How can you tell if you have got it right? Well over the years, as a result of analyses into Professional Services Organisations, we have identified how HR can link Key Performance Indicators (KPIs) that affect profitability and show whether there really is a Return on Relationships – emotional capital. For example:
– a regional office of a national law firm, with approximately 550 partners and employees, had staff turnover at 30%, equivalent to nearly £7 million loss (made up of recruitment and lost opportunities costs, lost chargeable time, lack of productivity, etc) – there was no real commitment to staff;
– Another firm with 250 staff identified that through poor promotion processes, they were losing people at critical points in their careers, such as 3 and 5 years PQE. Limited career development and career structure reflected little consideration of individual goals.

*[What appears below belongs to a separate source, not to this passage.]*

{"formula": "GeSe2", "space_group": "I-42d", "property": "a dopant's or impurity's charge states, levels and formation energy", "of": {"defect": "interstitial H"}, "series": ["Guests between the atoms in GeSe2 (I-42d)", "H between the atoms in different crystals"], "results": {"r²SCAN+rVV10": {"method": {"name": "r²SCAN+rVV10 supercell at one k-point, searched from several starting structures in PBEsol, corrected for its size, and set against HSE06's band edges, with the energies of the states that are stable or nearly so from a larger supercell of 96 atoms", "program": "VASP 6.6.1 for the supercells and the alignment of the band edges, and our DFT code for the host's permittivities, gap in HSE06 and competing phases, with our own scripts for the search, the relaxations and the size correction", "known_error": "As it's run here, this method wasn't tested against measurement for this sort of defect. Formation energies were checked only for 8 interstitial 3d metals in Si, and were 0.43 eV (16%) from measured ones on average, and mostly too low.", "formation_energies": "They are VASP's, all raised by 0.01 eV, which is our DFT code's difference from it on single points at a charge of +1, each with its own elements. That is because VASP's PAW files here are lighter."}, "values": {"host_band_gap_in_HSE06_eV": 2.38, "stable_charges": [1, -1], "transition_levels": [{"charges": "+1/-1", "above_valence_band_eV": 1.45, "below_conduction_band_eV": 0.92}], "formation_energy_with_fermi_level_at_valence_band_top_eV": {"+1": 0.33, "-1": 3.23}, "formation_energy_with_fermi_level_in_mid_gap_eV": 1.51, "growth_for_these_energies": {"favours_the_defect": "most", "chemical_potentials_from_elements_at_0_K_eV": {"H": -0.71}, "in_equilibrium_with": ["H₂ gas at 1000 K and 1 bar"]}}, "bader_charges": {"method": "Bader's partition of r²SCAN+rVV10's density in our DFT code, on VASP's structures and spins, in units of e. They are usually much smaller than formal charges.", "by_the_cell's_charge": {"+1": {"guest": 0.03, "nearest_neighbours": [{"element": "Se", "count": 1, "mean_charge": -0.15, "in_the_perfect_crystal": -0.5}]}, "−1": {"guest": -0.06, "nearest_neighbours": [{"element": "Se", "count": 1, "mean_charge": -0.23, "in_the_perfect_crystal": -0.5}]}}}, "second_code": {"method": "Our DFT code repeated the stable states in r²SCAN+rVV10 as single points on VASP's structures and spins, with its own PAW files and its own energies of the elements. It then searched each for a lower electronic state, with the spin free and the atoms held. The structures, the band edges, any change in a larger supercell and any hydrogen-like estimate are taken from the first calculation, so those aren't checked.", "levels_above_valence_band": {"(+1/−1)": {"VASP_eV": 1.45, "dft_eV": 1.45, "difference_as_percent_of_the_gap": 0.0}}, "formation_energy_from_the_elements_in_mid_gap": {"VASP_eV": 0.8, "dft_eV": 0.8, "difference_as_percent": 1.0}, "search_by_charge": {"+1": "It found no state more than 0.05 eV lower.", "−1": "It found no state more than 0.05 eV lower."}}}, "HSE06": {"method": {"name": "HSE06 supercell at one k-point, with the atoms relaxed from where r²SCAN+rVV10 left them after a search in PBEsol, and corrected for its size, with r²SCAN+rVV10's changes of energy in a larger supercell of 96 atoms", "program": "Our DFT code, after the semilocal runs in VASP 6.6.1, with our own scripts for the search, the relaxations and the size correction", "known_error": "As it's run here, this method wasn't tested against measurement for this sort of defect."}, "values": {"host_band_gap_eV": 2.47, "stable_charges": [1, -1], "transition_levels": [{"charges": "+1/-1", "above_valence_band_eV": 1.57, "below_conduction_band_eV": 0.9}]}}, "DD-RSH-CAM": {"method": {"name": "DD-RSH-CAM supercell at one k-point, with the atoms relaxed from where r²SCAN+rVV10 left them after a search in PBEsol, and corrected for its size, with r²SCAN+rVV10's changes of energy in a larger supercell of 96 atoms", "program": "Our DFT code, after the semilocal runs in VASP 6.6.1, with our own scripts for the search, the relaxations and the size correction", "known_error": "As it's run here, this method wasn't tested against measurement for this sort of defect."}, "values": {"host_band_gap_eV": 2.87, "stable_charges": [1, -1], "transition_levels": [{"charges": "+1/-1", "above_valence_band_eV": 1.8, "below_conduction_band_eV": 1.07}]}}}, "agreement": "The functionals r²SCAN+rVV10, HSE06 and DD-RSH-CAM agree that this defect can turn positive (a donor level) or negative (an acceptor level), and that it is stable at a charge of +1 and −1. A level counts here however deep it is, and needn't dope the crystal. The one level that can be compared is (+1/−1): r²SCAN+rVV10, HSE06 and DD-RSH-CAM put it 61%, 64% and 63% of the way up their gaps, and differ by 3% of the gap. These results aren't independent: the hybrids start from r²SCAN+rVV10's structures and spins, or from each other's, and try no other charge, and r²SCAN+rVV10 takes HSE06's band edges.", "formation_energy_from_the_elements_in_mid_gap": {"about": "The guest comes from its element at 0 K, and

Clearly some cost is unavoidable; there will always be some staff turnover, or sickness and people will have variable performance.
The Human Resources Department can support Heads of Department, Team Leaders, Partners and Managers by providing details of and explanations about;
- Staff turnover (including retention of new staff)
- Costs of advertising and recruitment through agencies, the Internet, newspapers, etc.
- Areas of sickness which reflect a lack of motivation, repeated illnesses (that require further investigation) and repeated doctor and dentist appointments
- Management time spent on recruitment, induction, performance management and coaching – and what outcomes are achieved.
Analysis of these KPIs often highlights poor delegation, ineffective performance management, inaccurate time recording, unclear communication and, of course insufficient use of other professionals in the practice, e.g. HR, Marketing, IT or Finance.
Another firm with approximately 320 staff and £24 million turnover decided to analyse why they were only getting only 67% utilisation from their fee earners. By interviewing a sample of staff and senior managers over 5 days, looking at staff turnover, sickness and absences, cost of recruitment and the often overlooked or hidden ‘lost opportunity costs’ of Partners time, we identified they were losing £4.7 million each year.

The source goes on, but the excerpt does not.